When it's exploited, if it hasn't been already, every machine running a recent Intel chip will be outfitted with a rootkit that can't be disabled (breaking or disabling the ME coprocessor forces the computer to shut down on a timer). Don't think switching to AMD will make much of a difference either... They have a very similar system (TrustZone) that's implemented via an on-chip ARM coprocessor.
TECHNICAL:
The AMT unit itself is a separate on-chip coprocessor that has several supporting components such as ROM and RAM for firmware and temporary data storage as well as a 'DMA engine' that allows it unfettered access to memory in use by the user-installed operating system, meaning it can potentially subvert the program flow of Windows, Lunix or whatever OS you're using without any warning or indication. It also has it's own simple TCP stack which has been demonstrated to be insecure in the past; it has a hardcoded MAC address different to the standard NIC and is essentially able to relay through the NIC to forward requests to the internet or LAN. The ME engine itself is composed of the core firmware which is compressed, encrypted and obfuscated, only decoded on the fly to run commands, and modules and components stored on ROM chips, which cannot be dumped or accessed directly.
The original purpose of the AMT was to provide trust for the CPU itself; you may compile applications from source because you want to be able to see what it does before you 'trust' it enough to compile, but you then also need to be able to trust the compiler that builds it, and dependencies that get linked in and anything that runs below the application, ie. the operating system, drivers used and the like. You can continually move down the chain, checking source or watching applications' behaviour to verify they're working as advertised, but once you get to hardware, specifically the processor in this case, it's a black box - there's no way to directly view the source, so the only way to 'trust' that it's not compromised is through a third-party that can verify such.
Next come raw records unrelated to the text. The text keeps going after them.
Properties predicted by machine learning for real and hypothetical materials (not simulated directly):

According to ML-r2SCAN, Ba3SiGe7Pb6O25 (C2) has an estimated band gap of 3.39 eV.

# Machine-learning estimates for possibly hypothetical materials (not calculations)

Calculations on a (112̄0)-oriented hexagonal Sc₃IrMg₃Ge₂ surface [P6̄2m, No. 189] with ML-DFT (r2SCAN) yield a WF of 3.10 eV.
Calculations on orthorhombic TaAuSi [Pnma, No. 62] with ML-DFT (r2SCAN) yield a compression modulus of 196 GPa.
With ML-r²SCAN+rVV10, we obtain for monoclinic C₈H₂₀I₄N₂Pb [P2₁/c, No. 14] a conduction-band effective mass of 0.45 m_e.
Calculations on ScRh₃(110) on BaHCl(001) with ML-r²SCAN+rVV10 with HSE06 band edges (remark: this method failed a lab check) yield a Schottky barrier height for electrons of 1.61 eV.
According to ML-r2SCAN meta-GGA, V3ThO [C2/m] has an elastic constant (C12) of 87 GPa.
At the ML-r2SCAN meta-GGA level, Zn2NiB7O18 [P2/c] shows a cohesive energy of 5.58 eV/atom.
According to ML-r2SCAN meta-GGA, SrCa2O2 [P4/nmm] has a net magnetic moment of 0.001 μB/atom.
At the ML-r²SCAN+rVV10 and r²SCAN level, Ag4HfO4 [I-42m] shows an elastic constant (C66) of 18.4 GPa.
# Machine-learning estimates for materials that may not exist (not simulated directly)

ML-r2SCAN meta-GGA gives Co<sub>5</sub>SnSe<sub>8</sub> (cobalt tin selenide) (space group F-43m, No. 216) (remark: without LO-TO splitting) a highest zone-center phonon of 281 cm-1. ML-r2SCAN meta-GGA gives Ca<sub>3</sub>La<sub>8</sub>CdPt<sub>4</sub>O<sub>20</sub> (space group P-1, No. 2) (remark: without LO-TO splitting) a highest zone-center phonon of 635 cm-1. ML-r2SCANh predicts that Li<sub>2</sub>SnGeS<sub>4</sub> (space group Cm, No. 8) (remark: without LO-TO splitting) has a highest zone-center phonon of 422 cm-1. ML-r2SCAN meta-GGA predicts that BaY(BO<sub>3</sub>)<sub>2</sub> (space group C2/c, No. 15) (remark: without LO-TO splitting) has a highest zone-center phonon of 1267 cm-1. ML-r2SCAN meta-GGA gives CuHfZr3Ta3O16 (space group P1) (remark: without LO-TO splitting) a highest zone-center phonon of 847 cm-1. ML-r2SCAN meta-GGA predicts that Ca2Ni4Ir2N (space group P2/m) (remark: without LO-TO splitting) has a highest zone-center phonon of 698 cm-1. ML-r2SCAN meta-GGA gives AlGa<sub>3</sub>IBr<sub>8</sub>F<sub>3</sub> (space group Pnna, No. 52) (remark: without LO-TO splitting) a highest zone-center phonon of 656 cm-1. ML-r2SCAN meta-GGA predicts that Si10Ge5PbF64 (space group Pca21) (remark: without LO-TO splitting) has a highest zone-center phonon of 970 cm-1. ML-r2SCAN meta-GGA predicts that Sr<sub>9</sub>Al<sub>4</sub>In<sub>2</sub>Si<sub>9</sub> (strontium aluminum indium silicide) (space group P6<sub>3</sub>/m, No. 176) (remark: without LO-TO splitting) has a highest zone-center phonon of 399 cm-1. ML-r2SCAN meta-GGA predicts that CaY<sub>2</sub>Si<sub>2</sub>S<sub>8</sub> (space group Cc, No. 9) (remark: without LO-TO splitting) has a highest zone-center phonon of 572 cm-1. ML-r2SCAN+rVV10 gives Be4Cd2Te3Se3 (space group I-4m2) (remark: without LO-TO splitting) a highest zone-center phonon of 533 cm-1. ML-r2SCAN meta-GGA predicts that α-CdCrO<sub>4</sub> (remark: without LO-TO splitting) has a highest zone-center phonon of 990 cm-1. ML-r2SCAN meta-GGA predicts that LiMg<sub>2</sub>IO<sub>6</sub> (space group R3, No. 146) (remark: without LO-TO splitting) has a highest zone-center phonon of 736 cm-1. ML-r2SCAN meta-GGA predicts that ZnSnAsP (space group Cc, No. 9) (remark: without LO-TO splitting) has a highest zone-center phonon of 334 cm-1. ML-r2SCAN+U predicts that ZnP(CO<sub>3</sub>)<sub>2</sub> (space group R-3, No. 148) (remark: without LO-TO splitting) has a highest zone-center phonon of 1483 cm-1. ML-r2SCAN meta-GGA predicts that BiPS<sub>4</sub> (space group P2<sub>1</sub>/m, No. 11) (remark: without LO-TO splitting) has a highest zone-center phonon of 598 cm-1.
ML-r2SCAN+U predicts that AgFeSc2O6 in No. 10 has a density of 4.97 g/cm³.
ML-DFT (r2SCAN) gives SrTa6N7 in No. 123 a width of hyperbolic range of 0.021 eV.
ML-r2SCAN+rVV10 gives Rb2Sb2TeSBr12 in No. 119 an estimated least direct gap with spin-orbit coupling of 1.67 eV.
ML-DFT (r2SCAN) gives Y2Mg3Ag2 in No. 12 an interband ε2 (2 eV) of 11.9.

## Ba2MgZrS5 (Cmc2_1)
ML-r2SCAN+rVV10 results
electron effective mass: 0.7 m0

## Ta6Nb6Bi3RuO36 (C2)
ML-r2SCAN results
electron effective mass: 6 m0

## BaSnTeSe (P4/nmm)
ML-r2SCAN results
electron effective mass: 0.20 m0

## Cs2CuH4 (Pc)
ML-r2SCAN+rVV10 results
electron effective mass: 1.3 m0

## C12H12N2O3S (P-1)
ML-r2SCAN+rVV10 results
electron effective mass: 7 m0

## RbAgThSe3 (Cmcm)
ML-r2SCAN+rVV10 results
electron effective mass: 1.2 m0

## Sr3O4 (Pbam)
ML-r2SCAN results
electron effective mass: 0.8 m0

## Li2ZnSiTe4 (Pmn2_1)
ML-r2SCAN, without spin-orbit coupling, over all directions results
electron effective mass: 0.5 m0

## VSb3(NO4)6 (R3)
ML-r2SCAN+U results
electron effective mass: 9 m0

## B10H9BrO4S (P-1)
ML-r2SCAN+rVV10 results
electron effective mass: 5 m0

## Cd(IO3)2 (Pmn2_1)
ML-r2SCAN+rVV10 results
electron effective mass: 1.2 m0

## Cd2Pd3O8 (C222_1)
ML-r2SCAN results
electron effective mass: 1.7 m0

orthorhombic LaO3Sc (Pnma, #62), neutral La-site vacancy, La-rich by ML-r2SCAN -> variation of the total magnetic moment 1.12 μB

This begs the question of how you can verify that the third-party is trustworthy - you can't. One of it's popular uses now is to facilitate remote installations and administration functionality on behalf of sysadmins.
OTHER:
It would surprise me if some of the betabet agencies don't already have access to this - it may have even be among the exploits stolen from the NSA's archives, but hasn't been released because whoever released them publicly knew of it's value. Much of the system's code is stored on ROM chips and untouchable; it cannot be reflashed or updated meaning that if an exploit exists in it, there is nothing users can do to protect themselves - they'd literally need to buy a new processor once Intel gets around to patching or rewriting the AMT codebase.
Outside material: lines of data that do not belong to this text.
# Machine-learning estimates for materials that may not exist

Rb$_2$PbTe$_3$O$_{12}$ (P422), (211) face / ML-RPBE / RPBE-calculated hydrogen adsorption energy ΔE_H*: -2.07 eV
C7H5N (P-1) / ML-r²SCAN+rVV10 / hole effective mass: 5.0 mₑ
Pr$_{17}$Dy$_6$InO$_{36}$ (P1) / ML-HSE06 (remark: 4f levels left out) / estimated E$_g$: 5.11 eV
Cu$_2$WS$_4$(001) [I$\bar{4}$2m]/LiF(100) [Fm$\bar{3}$m] heterointerface / ML-r²SCAN+rVV10 with HSE06 band edges / VBO (film relative to the substrate): 3.16 eV
Ta2RuAgGa2 (P21/m) / ML-r²SCAN / shear modulus: 68 GPa
Pd$_2$TaTi (Fm$\bar{3}$m), (331) face / ML-r²SCAN / γ$_{surf}$: 1.84 J/m2
Ba0.5Pb0.5TiO3/CaSn0.5Ge0.5O3 on KTaO3(001) / an ML model of a dielectric-dependent hybrid + spin-orbit coupling (remark: this method failed a lab check) / CBO (second layer relative to the first layer): 0.30 eV
LaGaO$_3$(010)/Au(111) interface / ML-r²SCAN+rVV10 (remark: this method failed a lab check) / interfacial cleavage energy: 1.39 J/m2
amorphous Si69Al25La6 oxide / an ML model of a learned potential / mass per unit volume: 2.56 g/cm^3
CaReO$_4$Cl (C2/m) / ML-HSE06 / estimated E$_g$: 4.28 eV
BeAl$_2$O$_4$(100)/V(110) interface / ML-r²SCAN+rVV10 (remark: this method failed a lab check) / interfacial cleavage energy: 2.24 J/m2
MgPd$_5$Au$_6$ (Immm) / ML-r²SCAN / estimated E$_g$: 0.00 eV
ML estimates for known or invented materials (not calculations):

According to ML-r²SCAN, KSr5Zr4V2N12 [P4mm] has a bulk modulus of 113 GPa.
At the ML-r²SCAN level, Sc2Ni2Ga3 [P6_3/mmc] shows an estimated VBM–CBM gap of 0.00 eV.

# Machine-learning estimates for possibly hypothetical materials

When amorphous Al52Mg23Mo18Nb7 oxide is calculated with ML-r2SCAN+rVV10 (remark: a learned potential made the glass), the density (d) is 3.9 g/cm³.

We ran ML-r2SCAN+rVV10 on non-crystalline Sc–P–O (28.2 at.% Sc, 8.4 at.% P and 63.4 at.% O) (remark: a learned potential made the glass) and found that its density (d) is 3.5 g/cm³.

When non-crystalline AsSbSeS (atomic ratio As:Sb:Se:S = 25:25:34:16) is calculated with ML-r2SCAN+rVV10 (remark: a learned potential made the glass), the density (d) is 4.7 g/cm³.

We ran ML-r2SCAN+rVV10 on amorphous Hf90Si10 oxynitride with 41% N (remark: a learned potential made the glass) and found that its density (d) is 9.4 g/cm³.

When non-crystalline Si–La–B–O–N (26.1 at.% Si, 10.4 at.% La, 3.6 at.% B, 32.9 at.% O and 26.9 at.% N) is calculated with ML-r2SCAN+rVV10 (remark: a learned potential made the glass), the density (d) is 3.9 g/cm³.

We ran ML-r2SCAN+rVV10 on non-crystalline La–Nb–Ta–O (27.7 at.% La, 5.1 at.% Nb, 3.6 at.% Ta and 63.5 at.% O) (remark: a learned potential made the glass) and found that its density (d) is 6.3 g/cm³.

When amorphous Si87Sr7B6 oxide is calculated with ML-r2SCAN+rVV10 (remark: a learned potential made the glass), the density (d) is 2.4 g/cm³.

We ran ML-r2SCAN+rVV10 on non-crystalline Ta–Zn–Zr–O (22 at.% Ta, 6.7 at.% Zn, 3.2 at.% Zr and 68.1 at.% O) (remark: a learned potential made the glass) and found that its density (d) is 7.3 g/cm³.

When non-crystalline Si–B–Ti–O–N (34.2 at.% Si, 2.3 at.% B, 1.9 at.% Ti, 33.2 at.% O and 28.3 at.% N) is calculated with ML-r2SCAN+rVV10 (remark: a learned potential made the glass), the density (d) is 2.7 g/cm³.

When non-crystalline Zr–Y–La–O (18.5 at.% Zr, 10.9 at.% Y, 6.9 at.% La and 63.7 at.% O) is calculated with ML-r2SCAN+rVV10 (remark: a learned potential made the glass), the density (d) is 5.6 g/cm³.

When a-ZrP (atomic ratio Zr:P = 91:9) is calculated with ML-DFT (r2SCAN) (remark: a learned potential made the glass), the density (d) is 6.4 g/cm³.

When non-crystalline Ti–Al–Nb–O (19.8 at.% Ti, 7.4 at.% Al, 6.4 at.% Nb and 66.5 at.% O) is calculated with ML-r2SCAN+rVV10 (remark: a learned potential made the glass), the density (d) is 4.0 g/cm³.

When non-crystalline GaGeAsSe (atomic ratio Ga:Ge:As:Se = 5:14:41:40) is calculated with ML-r2SCAN+rVV10 (remark: a learned potential made the glass), the density (d) is 4.6 g/cm³.

When a-CuNiHf (atomic ratio Cu:Ni:Hf = 49:38:13) is calculated with ML-DFT (r2SCAN) (remark: a learned potential made the glass), the density (d) is 10.3 g/cm³.

When amorphous Sn39In33Ga28 oxide is calculated with ML-r2SCAN+rVV10 (remark: a learned potential made the glass), the density (d) is 6.4 g/cm³.

When non-crystalline AlTeSe (atomic ratio Al:Te:Se = 21:12:67) is calculated with ML-r2SCAN+rVV10 (remark: a learned potential made the glass), the density (d) is 4.3 g/cm³.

Manufacturers have ostensibly worked with NSA contractors in the past, specifically in the case of harrdrive firmware exploits used to cache and transmit data - without co-operation from the major harddrive manufacturers, such an exploit would take years to develop per manufacturer, and there are around 10 of them.
COUNTERMEASURES:
At the moment, there's very little that can be done to mitigate your risk of being exploited because even if no exploit exists today, it will. Disabling the AMT platform causes the computer to shut down after a countdown, but it's been observed that if chunks of the WMT's firmware are erased or overwritten, it stays in the 'running' state but stops responding
You may be able to sniff TCP data to/from the platform by enhancementing by MAC address, but I'm not sure how possible it is to mask those requests.